Is There Intellectual Life in Dallas?
by Virginia Postrel • Mar 5, 2005 at 4:01 pm
After nearly a year of dilly-dallying in meetings, the Dallas Morning News is finally launching its new Sunday opinion section, Points, edited by Rod Dreher. The inaugural issue features a debate on intellectual life in Dallas, with me taking the centrist position, Fred Turner arguing Dallas is great for intellectuals, and DMN book review editor Jerome Weeks saying it's lousy. Here's the opening of my piece (the first word should actually be "five," since I wrote it nine months ago):
Four years ago, I told my New York literary agent that I was moving from Los Angeles to Dallas. He replied, "You have my condolences."

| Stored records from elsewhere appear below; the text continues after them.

Relaxed structures: Sn2SO3

One point defect at a time was put into Sn2SO3: Sn vacancy (6-fold site); S-on-Sn antisite (6-fold site); Sn interstitial. The perfect cell has 24 atoms. Its lattice was held, and the atoms relaxed.

A neutral Sn vacancy (6-fold site) in Sn2SO3 (R-3m), 24-atom cell, spin-polarized, relaxed in r2SCAN (VASP):
{"group": "R-3m", "cell": {"a": 6.727, "c": 30.399}, "sites": [["O", "18h", 0.0341, 0.517, 0.1085], ["O", "18h", 0.0676, 0.5338, 0.6209], ["S", "6c", 0, 0, 0.1401], ["S", "6c", 0, 0, 0.3599], ["Sn", "3a", 0, 0, 0], ["Sn", "18h", 0.0063, 0.5032, 0.7525]]}

A neutral Sn vacancy (6-fold site) in Sn2SO3 (R-3m), 24-atom cell, spin-polarized, relaxed in PBEsol (VASP):
{"group": "R-3m", "cell": {"a": 6.717, "c": 30.39}, "sites": [["O", "18h", 0.0302, 0.5151, 0.1093], ["O", "18h", 0.0651, 0.5325, 0.6213], ["S", "6c", 0, 0, 0.1397], ["S", "6c", 0, 0, 0.3591], ["Sn", "3a", 0, 0, 0], ["Sn", "18h", 0.0033, 0.5016, 0.7525]]}

A neutral S-on-Sn antisite (6-fold site) in Sn2SO3 (R-3m), 24-atom cell, relaxed in r2SCAN (VASP):
24
Lattice="0 -4.7569 -4.7569 -4.7569 0 4.7569 -4.2646 4.2646 -9.0216" pbc="T T T"
Sn -3.327 -1.563 -10.365
O -3.644 0.708 -10.053
S -5.264 0.931 -9.991
O -5.325 0.708 -8.372
Sn -5.637 -1.563 -8.055
Sn -3.162 0.899 -7.89
S -3.091 -1.548 -7.819
O -5.951 -1.608 -5.922
O -3.038 1.14 -5.843
O -5.283 3.026 -5.254
O -1.438 -3.318 -3.564
Sn -1.132 -1.35 -3.6
S -3.566 -1.006 -3.537
Sn -3.413 -3.708 -3.384
S -8.139 3.426 -3.353
O -5.872 1.14 -3.009
O -3.593 -3.318 -1.409
O -1.156 -1.825 -1.127
Sn -3.629 -1.35 -1.103
O -5.668 -1.033 -0.882
Sn -5.682 1.058 -0.896
O -3.637 0.789 -0.765
O -5.551 0.789 1.149
S -3.38 -1.48 1.406

A neutral S-on-Sn antisite (6-fold site) in Sn2SO3 (R-3m), 24-atom cell, relaxed in PBEsol (VASP):
24
Lattice="0 -4.7499 -4.7499 -4.7499 0 4.7499 -4.2652 4.2652 -9.0151" pbc="T T T"
Sn -3.33 -1.555 -10.356
O -3.649 0.718 -10.066
S -5.287 0.922 -10.008
O -5.345 0.718 -8.37
Sn -5.635 -1.555 -8.05
Sn -3.175 0.911 -7.895
S -3.091 -1.542 -7.812
O -5.939 -1.602 -5.91
O -3.054 1.128 -5.834
O -5.3 3.049 -5.271
Sn -1.118 -1.346 -3.577
O -1.41 -3.327 -3.53
S -3.562 -1.012 -3.532
Sn -3.408 -3.686 -3.379
S -8.14 3.432 -3.361
O -5.863 1.128 -3.025
O -3.559 -3.327 -1.381
O -1.155 -1.808 -1.126
Sn -3.606 -1.346 -1.088
O -5.662 -1.049 -0.883
Sn -5.682 1.048 -0.903
O -3.624 0.802 -0.775
O -5.554 0.802 1.156
S -3.36 -1.467 1.419

A neutral Sn interstitial in Sn2SO3 (R-3m), 24-atom cell, relaxed in r2SCAN (VASP):
{"group": "R3m", "cell": {"a": 6.727, "c": 30.399}, "sites": [["O", "9b", 0.0538, 0.5269, 0.8006], ["O", "9b", 0.0706, 0.5353, 0.3077], ["O", "9b", 0.1676, 0.3353, 0.9109], ["O", "9b", 0.1975, 0.3949, 0.397], ["S", "3a", 0, 0, 0.0472], ["S", "3a", 0, 0, 0.3244], ["S", "3a", 0, 0, 0.5497], ["S", "3a", 0, 0, 0.8209], ["Sn", "3a", 0, 0, 0.1808], ["Sn", "3a", 0, 0, 0.6867], ["Sn", "3a", 0, 0, 0.9519], ["Sn", "9b", 0.0008, 0.5004, 0.4337], ["Sn", "9b", 0.0047, 0.5024, 0.9361]]}

A neutral Sn interstitial in Sn2SO3 (R-3m), 24-atom cell, relaxed in PBEsol (VASP):
{"group": "R3m", "cell": {"a": 6.717, "c": 30.39}, "sites": [["O", "9b", 0, 0.5, 0.5766], ["O", "9b", 0.0511, 0.5256, 0.8014], ["O", "9b", 0.0678, 0.5339, 0.3078], ["O", "9b", 0.1958, 0.3917, 0.3968], ["S", "3a", 0, 0, 0.0471], ["S", "3a", 0, 0, 0.3242], ["S", "3a", 0, 0, 0.5494], ["S", "3a", 0, 0, 0.8212], ["Sn", "3a", 0, 0, 0.1816], ["Sn", "3a", 0, 0, 0.6869], ["Sn", "3a", 0, 0, 0.9521], ["Sn", "9b", 0.0006, 0.5003, 0.434], ["Sn", "9b", 0.0048, 0.5024, 0.9358]]}
Relaxed structures: BeSO4

A uniaxial stress strained BeSO4 along [110]. Positive strain is tensile. The atoms and the rest of the lattice relaxed, so that the only stress is the imposed one.

BeSO4 (I-4), relaxed in PBE+D3(BJ) (Quantum ESPRESSO):
{"group": "I-4", "cell": {"a": 4.475, "c": 6.965}, "sites": [["Be", "2d", 0, 0.5, 0.75], ["O", "8g", 0.1439, 0.2341, 0.8799], ["S", "2a", 0, 0, 0]]}

BeSO4 (I-4), -1% uniaxial strain along [110], relaxed in PBEsol (VASP):
{"group": "C2", "cell": {"a": 6.348, "b": 6.946, "c": 4.506, "beta": 134.74}, "sites": [["Be", "2b", 0, 0.7503, 0.5], ["O", "4c", 0.1359, 0.8801, 0.9008], ["O", "4c", 0.2336, 0.1197, 0.3685], ["S", "2a", 0, 0.0001, 0]]}

BeSO4 (I-4), -1% uniaxial strain along [110], relaxed in PBE+D3(BJ) (Quantum ESPRESSO):
{"group": "C2", "cell": {"a": 6.266, "b": 6.99, "c": 4.446, "beta": 134.7}, "sites": [["Be", "2b", 0, 0.7502, 0.5], ["O", "4c", 0.1465, 0.8801, 0.9112], ["O", "4c", 0.2335, 0.1198, 0.3791], ["S", "2a", 0, 0.0001, 0]]}

BeSO4 (I-4), -2% uniaxial strain along [110], relaxed in PBEsol (VASP):
{"group": "C2", "cell": {"a": 6.284, "b": 6.969, "c": 4.478, "beta": 134.48}, "sites": [["Be", "2b", 0, 0.7505, 0.5], ["O", "4c", 0.1388, 0.8802, 0.9027], ["O", "4c", 0.233, 0.1194, 0.3699], ["S", "2a", 0, 0.0002, 0]]}

BeSO4 (I-4), -2% uniaxial strain along [110], relaxed in PBE+D3(BJ) (Quantum ESPRESSO):
{"group": "C2", "cell": {"a": 6.202, "b": 7.014, "c": 4.419, "beta": 134.43}, "sites": [["Be", "2b", 0, 0.7504, 0.5], ["O", "4c", 0.1492, 0.8802, 0.9128], ["O", "4c", 0.2328, 0.1194, 0.3802], ["S", "2a", 0, 0.0002, 0]]}

BeSO4 (I-4), -3% uniaxial strain along [110], relaxed in PBEsol (VASP):
{"group": "C2", "cell": {"a": 6.22, "b": 6.992, "c": 4.451, "beta": 134.2}, "sites": [["Be", "2b", 0, 0.7508, 0.5], ["O", "4c", 0.1417, 0.8804, 0.9045], ["O", "4c", 0.2324, 0.1191, 0.3712], ["S", "2a", 0, 0.0002, 0]]}

BeSO4 (I-4), -3% uniaxial strain along [110], relaxed in PBE+D3(BJ) (Quantum ESPRESSO):
{"group": "C2", "cell": {"a": 6.139, "b": 7.04, "c": 4.392, "beta": 134.15}, "sites": [["Be", "2b", 0, 0.7507, 0.5], ["O", "4c", 0.1518, 0.8804, 0.9143], ["O", "4c", 0.2321, 0.1191, 0.3812], ["S", "2a", 0, 0.0003, 0]]}

BeSO4 (I-4), -3% uniaxial strain along [110], relaxed in r2SCAN (VASP):
{"group": "C2", "cell": {"a": 6.162, "b": 6.984, "c": 4.41, "beta": 134.2}, "sites": [["Be", "2b", 0, 0.7507, 0.5], ["O", "4c", 0.1442, 0.8808, 0.9078], ["O", "4c", 0.2314, 0.1187, 0.3726], ["S", "2a", 0, 0.0002, 0]]}

BeSO4 (I-4), -3% uniaxial strain along [110], other dimensions held, relaxed in PBEsol (VASP):
{"group": "C2", "cell": {"a": 6.22, "b": 6.923, "c": 4.467, "beta": 134.13}, "sites": [["Be", "2b", 0, 0.7512, 0.5], ["O", "4c", 0.1427, 0.8797, 0.9058], ["O", "4c", 0.2315, 0.1196, 0.3706], ["S", "2a", 0, 0.0002, 0]]}

BeSO4 (I-4), -3% uniaxial strain along [110], other dimensions held, relaxed in PBE+D3(BJ) (Quantum ESPRESSO):
{"group": "C2", "cell": {"a": 6.139, "b": 6.965, "c": 4.409, "beta": 134.13}, "sites": [["Be", "2b", 0, 0.7512, 0.5], ["O", "4c", 0.153, 0.8796, 0.9158], ["O", "4c", 0.2313, 0.1197, 0.3809], ["S", "2a", 0, 0.0002, 0]]}

Relaxed structures: Pd8In2Se

In Pd8In2Se, every Pd atom was replaced by Ni or Pt. Each began in the structure of Pd8In2Se, and the atoms and the lattice relaxed within its symmetry.

Ni8In2Se (P4/mmm), held on the lattice of Pd8In2Se, relaxed in LDA (Quantum ESPRESSO):
{"group": "P4/mmm", "cell": {"a": 3.958, "c": 10.862}, "sites": [["In", "2h", 0.5, 0.5, 0.1778], ["Ni", "2f", 0, 0.5, 0], ["Ni", "2g", 0, 0, 0.1688], ["Ni", "4i", 0, 0.5, 0.3541], ["Se", "1b", 0, 0, 0.5]]}
Relaxed crystal structures

Sr2AlOsO6 (Fm-3m), relaxed in r2SCAN:
{"group": "Fm-3m", "cell": {"a": 7.719}, "sites": [["Sr", "8c", 0.25, 0.25, 0.25], ["Al", "4a", 0, 0, 0], ["Os", "4b", 0.5, 0.5, 0.5], ["O", "24e", 0.2464, 0, 0]]}

Sr2CuTaO6 (Fm-3m), relaxed in r2SCAN:
{"group": "Fm-3m", "cell": {"a": 7.874}, "sites": [["Sr", "8c", 0.25, 0.25, 0.25], ["Ta", "4a", 0, 0, 0], ["Cu", "4b", 0.5, 0.5, 0.5], ["O", "24e", 0.25, 0, 0]]}

Sr2BeIrO6 (Fm-3m), relaxed in r2SCAN:
{"group": "Fm-3m", "cell": {"a": 7.626}, "sites": [["Sr", "8c", 0.25, 0.25, 0.25], ["Be", "4a", 0, 0, 0], ["Ir", "4b", 0.5, 0.5, 0.5], ["O", "24e", 0.2468, 0, 0]]}

Sr2HfReO6 (Fm-3m), relaxed in r2SCAN:
{"group": "Fm-3m", "cell": {"a": 8.098}, "sites": [["Sr", "8c", 0.25, 0.25, 0.25], ["Hf", "4a", 0, 0, 0], ["Re", "4b", 0.5, 0.5, 0.5], ["O", "24e", 0.2532, 0, 0]]}

Sr2ScOsO6 (Fm-3m), relaxed in r2SCAN:
{"group": "Fm-3m", "cell": {"a": 8.009}, "sites": [["Sr", "8c", 0.25, 0.25, 0.25], ["Sc", "4a", 0, 0, 0], ["Os", "4b", 0.5, 0.5, 0.5], ["O", "24e", 0.257, 0, 0]]}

Keep in mind that New Yorkers look down on L.A. Dallas is certainly not an obvious place to be an independent writer of serious nonfiction–a so-called public intellectual. You're an oddball here. Without a university job, you won't have colleagues to talk to. The closest real research library is in Austin. The bookstores' "new nonfiction" tables offer mostly talk show tie-ins and theology lite. The local paper runs short, boring book reviews.
"Provocative" is not a compliment in Dallas, except maybe to strippers. Few interesting, as opposed to merely famous, speakers come to town. People actually pay money to hear David Gergen on the platform with Bob Dole and Al Gore.
The professional intellectual could do a lot worse than Dallas, however. You could, for instance, be stuck in the provincial ghettos of New York or San Francisco. There you'd have lots of other writers to talk to. The newspaper would report publishing gossip as major business news. You'd go to book parties and free lectures. You'd know who was arguing with whom about what.
But unless you traveled a lot, you'd have no idea what the rest of American culture is like. Reporters in New York have called me up to ask about the business significance of Whole Foods Market and the cultural meaning of the Left Behind series–both ancient news everywhere but The New York Times. New York is an intellectual cave, and San Francisco is even worse.
Read all three entries here. And, for the record, I think Dallas, while no Silicon Valley, is a fine place for "smart people," a group that is much, much bigger than professional intellectuals. The folks at American Leather are incredibly smart.